Thursday, June 16, 2005


I TOLD YOU I WAS ORGANIZED

I hope you can't really imagine my double-whammy of massive chagrin, potentially leading to general ulceration, arterial meltdown and possible brain explosion, when my deadline-serving US foreign resident's tax return - also known as "The Curse of Nixon" - (to be postmarked no later than June 15 under penalty of the IRS version of Al Ghraib), mailed on the 14th 'for a little postmark elbow room,' was found in my own mailbox the next day, marked undeliverable. I had forgotten to put a stamp on the envelope. My subconscious had signed off on it as very official-looking, hence as-is deliverable. I don't recall where my conscious was at the time, if it was even in the neighborhood.

This realization was realized, in the state elaborated above, at about 6pm on the 15th itself; I therefore instantly jumped into the car with IRS envelope in teeth and drove to the far-off but last closing post office (6:30) at a speed that would get me pole position at Indianapolis, had I a passport to go there. I arrived figuratively breathless (I was driving, after all) at 6:28 and asked the remarkably angelic looking lady at the counter to please make sure that the envelope was postmarked today, June 15, which she accomplished right before my very eyes and I was happy. Until I returned home.

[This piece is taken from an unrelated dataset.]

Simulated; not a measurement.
{"material": "amorphous HoYO₃ on 4H-SiC", "family": "amorphous insulators on GaN and silicon carbide", "design": {"channel": "4H-SiC", "host": "Ho", "guest": "Y", "share": 0.5, "nitrogen": 0}, "what": "band alignment of amorphous HoYO₃ on 4H-SiC(0001)", "method": "The line-up is the mean of 10 stacks in r²SCAN, and the insulator's edges are the median of 6 vibrating cells in dielectric-dependent PBE0. All were quenched with the learned potential PET-MAD. The channel's edges are HSE06's, with spin–orbit coupling. The code is our DFT code, but for the channel's lattice and spin–orbit shift and the permittivity, which are VASP's. The interfaces are abrupt, with no interlayer. A stack has a gap if r²SCAN gives it over 0.3 eV at its one k-point. The others are averaged in, and the barriers are unsound if they are the majority. The optical permittivity is from r²SCAN in VASP.", "check_against_measurements": {"summary": "Barriers for holes were compared with 18 photoemission values from three groups, mostly of simple oxides on GaN. A change of insulator within one group's values was 0.63 eV off, against 1.03 eV for predicting no change, but among the metal oxides alone it was hardly better than predicting no change. Barriers for electrons failed the same check (1.6 eV off, no better than no change), and oxynitrides, the interface's own dipole and the other properties are unchecked.", "properties": {"barrier for holes": {"bar": "missed, with an error in a change of 0.63 eV, where 0.5 was allowed and predicting no change gives 1.03", "least_change_taken_as_resolved": "0.65 eV"}}, "failed": {"barrier for electrons": "an error in a change of 1.63 eV, against a bar of 0.50 and 1.60 for predicting no change"}}, "known_limit": "Against 12 measured cases on GaN and SiC, ten of this method's conduction edges were within about 0.8 eV, as often high as low. MgO's was about 3 eV too low, and that of an oxide of Al and Ti 1.5 eV too high. So a change in the barrier for electrons between insulators was no better than predicting none. Where our DFT code holds a lanthanide's 4f shell in the core, it uses pslibrary's PAW files with an added f projector. That projector was set by agreement with VASP, so a repeat in VASP isn't wholly independent.", "caveats": ["The learned potential treated Ho as Y. DFT has Ho with its 4f shell in the core, so the edges leave out any 4f levels.", "By our own rule, a cell is partly crystallised if its cations' strongest Bragg peak is over half a perfect crystal's. Glassy ones have 0.15 to 0.4 of it, and some lie between.", "The hybrid's gaps of these glasses can miss those of real films by about 2 eV either way. Silica's is 9.9 eV against a measured 8.9 (Afanas'ev and Stesmans, 2000), and MgO's barriers on GaN are 2.3 eV for holes and 0.1 for electrons, against a measured 1.2 and 2.8 (Supardan and colleagues, 2019)."], "caution": "Some of these results are doubtful; see the notes after them.", "percent_of_stacks_with_a_gap": 100.0, "channel_gap_ev": 3.137, "values": {"electron_barrier_ev": -0.044, "hole_barrier_ev": 2.569, "insulator_gap_ev": 5.662, "density_g_cm3": 6.787, "optical_permittivity": 3.82}, "standard_errors_of_sampling": {"electron_barrier_ev": 0.152, "hole_barrier_ev": 0.134, "insulator_gap_ev": 0.101, "density_g_cm3": 0.036, "optical_permittivity": 0.028}, "partly_crystallised_but_counted_with_the_rest": {"stacks": "6 of 10", "cells_of_the_glass": "3 of 6"}, "definitions": "The barrier for holes is the channel's valence edge less the insulator's, and that for electrons is the insulator's conduction edge less the channel's. By our own rule, the glass's valence edge passes over one filled level for every 20 anions, which in oxides usually puts it 0.2 to 0.7 eV under the highest, and with nitrogen can put it further. Its conduction edge passes over up to as many empty levels that are spread over fewer than ten atoms.", "notes_on_the_results": {"caveats": ["Half or more of this design's stacks partly crystallised, so its mean barriers aren't those of a wholly amorphous insulator."]}, "run_times": ["r²SCAN and HSE06 on the channel's crystal in our DFT code (8 atoms): 8 s on 16 vCPUs (Intel Xeon).", "melt, quench and vibrations of the glass with PET-MAD, 6 runs (100 atoms): 1,617 to 1,989 s each on 4 vCPUs (Intel Xeon).", "r²SCAN relaxation of the glass in our DFT code, 6 runs (100 atoms): 175 to 1,210 s each on 16 vCPUs (Intel Xeon).", "levels of the glass in our DFT code, once with HSE06 and twice with dielectric-dependent PBE0, 6 runs (100 atoms): 200 to 549 s each on 16 vCPUs (AMD EPYC, Intel Xeon).", "melt and quench of the insulator on the channel with PET-MAD, 10 runs (270 atoms): 1,146 to 2,612 s each on 16 vCPUs (AMD EPYC).", "r²SCAN relaxation of the stack in our DFT code, 10 runs (366 atoms): 250 to 717 s each on 16 vCPUs (Intel Xeon)."]}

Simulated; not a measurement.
{"formula": "C28H16Cd2N4O8", "space_group": "P-1", "property": "orbital make-up of the electronic states", "method": {"name": "r²SCAN+rVV10, with Löwdin's projections of the states", "program": "our DFT code", "known_error": "In our tests on 61 crystals, our DFT code and VASP agreed within 0.05 eV on a centre and 1 point on a share nine times in ten, but another choice of orbitals often changes a share by 10 to 60% of itself, and typically moves a centre by 0.1 eV, or by 0.3 for an early metal's d and 0.7 for a metal's p."}, "notes": ["Our DFT code projects the states on free atoms' orbitals, made orthogonal by Löwdin's method, and our own script averages over energy, so counts and shares are approximate.", "A shell's centre is the mean energy of the middle 80% of its filled states, over all its element's atoms, and its marks are the means around their 10% and 90% points. Its count includes its share of the bonds, so a formally empty shell has one too.", "In our tests against measurement (in arXiv:1505.05245 and arXiv:2007.11150), r²SCAN put the d states of Zn and Cd 1.6 to 3.2 eV too high.", "Energies are from the valence-band top, and states are counted down to −12 eV, or −17 for Cd 4d. A shell may have gaps between its marks, so its centre is a mean and needn't be a level. Weight in a distant band can pull a mark far out, and the centre too.", "The shares of the highest filled and the lowest empty state are means over any states that are degenerate with them. Those within 0.3 eV can differ, since a flatter band nearby can outweigh that state.", "The rest of the states lies in shells that aren't named, such as most elements' outer s, or in no orbital, as between the atoms. Most metals' empty p shells aren't projected on, so their neighbours' counts and shares take in part of that weight.", "The remaining notes are on the crystal's structure and ground state.", "The gap in r²SCAN+rVV10 is typically 20 to 30% too narrow, by our tests."], "caution": "Some of these results are doubtful; see the notes after them.", "structure": {"cell": {"a": 7.612, "b": 9.493, "c": 9.902, "alpha": 102.28, "beta": 74.65, "gamma": 67.2}, "sites": [["N", "2i", 0.0823, 0.1822, 0.1285], ["N", "2i", 0.2766, 0.0321, 0.2249], ["H", "2i", -0.0025, 0.0255, 0.2293], ["H", "2i", 0.1103, 0.2724, 0.8908], ["H", "2i", 0.1699, 0.5686, 0.169], ["H", "2i", 0.3188, 0.7236, 0.7225], ["H", "2i", 0.3084, 0.5199, 0.5125], ["H", "2i", 0.2656, 0.2964, 0.0556], ["H", "2i", 0.3978, 0.4343, 0.2149], ["H", "2i", 0.4925, 0.889, 0.8194], ["Cd", "2i", 0.3496, 0.9289, 0.3968], ["C", "2i", 0.0341, 0.6275, 0.4714], ["C", "2i", 0.0456, 0.6919, 0.0367], ["C", "2i", 0.0819, 0.7586, 0.4382], ["C", "2i", 0.0851, 0.7359, 0.9112], ["C", "2i", 0.1048, 0.0724, 0.1988], ["C", "2i", 0.1415, 0.3831, 0.5367], ["C", "2i", 0.1725, 0.5104, 0.5081], ["C", "2i", 0.2082, 0.6004, 0.0706], ["C", "2i", 0.2866, 0.6919, 0.8222], ["C", "2i", 0.2487, 0.2128, 0.1098], ["C", "2i", 0.3083, 0.2622, 0.5676], ["C", "2i", 0.3666, 0.1198, 0.1706], ["C", "2i", 0.4136, 0.5507, 0.9822], ["C", "2i", 0.4474, 0.6009, 0.8585], ["O", "2i", 0.0463, 0.1306, 0.5885], ["O", "2i", 0.254, 0.7451, 0.4366], ["O", "2i", 0.3105, 0.2914, 0.696], ["O", "2i", 0.4549, 0.1391, 0.4546]], "relaxed_in": "r²SCAN+rVV10", "starting_structure": "a measured one from the Crystallography Open Database"}, "values": {"filled_shells": {"N 2p": {"electrons_per_atom": 3.4, "centre_eV": -5.47, "lower_mark_eV": -10.6, "upper_mark_eV": -1.8}, "H 1s": {"electrons_per_atom": 0.7, "centre_eV": -6.37, "lower_mark_eV": -10.1, "upper_mark_eV": -3.5}, "Cd 4d": {"electrons_per_atom": 10.0, "centre_eV": -6.65, "lower_mark_eV": -7.6, "upper_mark_eV": -4.8}, "C 2p": {"electrons_per_atom": 2.6, "centre_eV": -5.06, "lower_mark_eV": -9.8, "upper_mark_eV": -1.0}, "O 2p": {"electrons_per_atom": 4.8, "centre_eV": -3.37, "lower_mark_eV": -7.4, "upper_mark_eV": -0.9}}, "shares_within_0.3_eV_of_the_valence_band_top_percent": {"C 2p": 88, "N 2p": 9, "O 2p": 2, "the rest": 1}, "shares_within_0.3_eV_of_the_conduction_band_bottom_percent": {"C 2p": 73, "O 2p": 21, "the rest": 5}, "shares_of_the_highest_filled_state_percent": {"C 2p": 88, "N 2p": 10, "O 2p": 2, "the rest": 1}, "shares_of_the_lowest_empty_state_percent": {"C 2p": 73, "O 2p": 21, "the rest": 6}}, "ground_state": {"method": "r²SCAN+rVV10", "program": "our DFT code", "energy_above_hull_meV_per_atom": 205, "magnetic_order": "none"}, "notes_on_the_results": {"notes": ["What a shell has below the lowest energy that is counted, as in the 2s bands of N, O and F, is left out, so its count can be short. That limit may run through a band here, so the marks and centres of N 2p and H 1s may depend on it.", "The remaining notes are on the crystal's structure and ground state.", "The crystal's relaxation moved far from the starting structure.", "Its volume ends 9% smaller than in the measured structure from which it began."]}, "run_times": {"this_property": ["Our DFT code, r²SCAN+rVV10 single point with density of states (58 atoms, 36 k-points, 441-point k-mesh for the density of states): 3.2 min on 16 vCPUs (AMD EPYC)."]}}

For home is where, in preparation for my US trip, I then began to plan the tight schedule for confirming my ticket with a copy of my passport; for using my passport to obtain my multiple re-entry permit, so that upon departure I am not erased from Japan's delicate xenomemory banks and can return with my visa intact; and for using my passport to obtain my international driver's license. I glanced at my passport and found that it had expired a year ago last April.

Thus, for nearly a year and a half I had been - and am, even as I write this - a man without a country. If I hadn't casually checked my passport and had attempted to go anywhere by plane, I'd still be circling the North Pole. Likely using the same thought processes that had put no stamp on the most legally important envelope of the year, I had thought my passport expired in 2010; but as my brother used to have frequent occasion to say, "See what happens when you think?"

So today in the big city I lunch-hour rushed to the US consulate, made it through the gauntlet of detectors, wands etc. without being called aside for lengthy questioning by men in shades and black suits and applied for a new passport with full-color Cheney, Rice and their boss smirking over my shoulder. Given my organizational powers, soon as I get my passport maybe I'll run for president.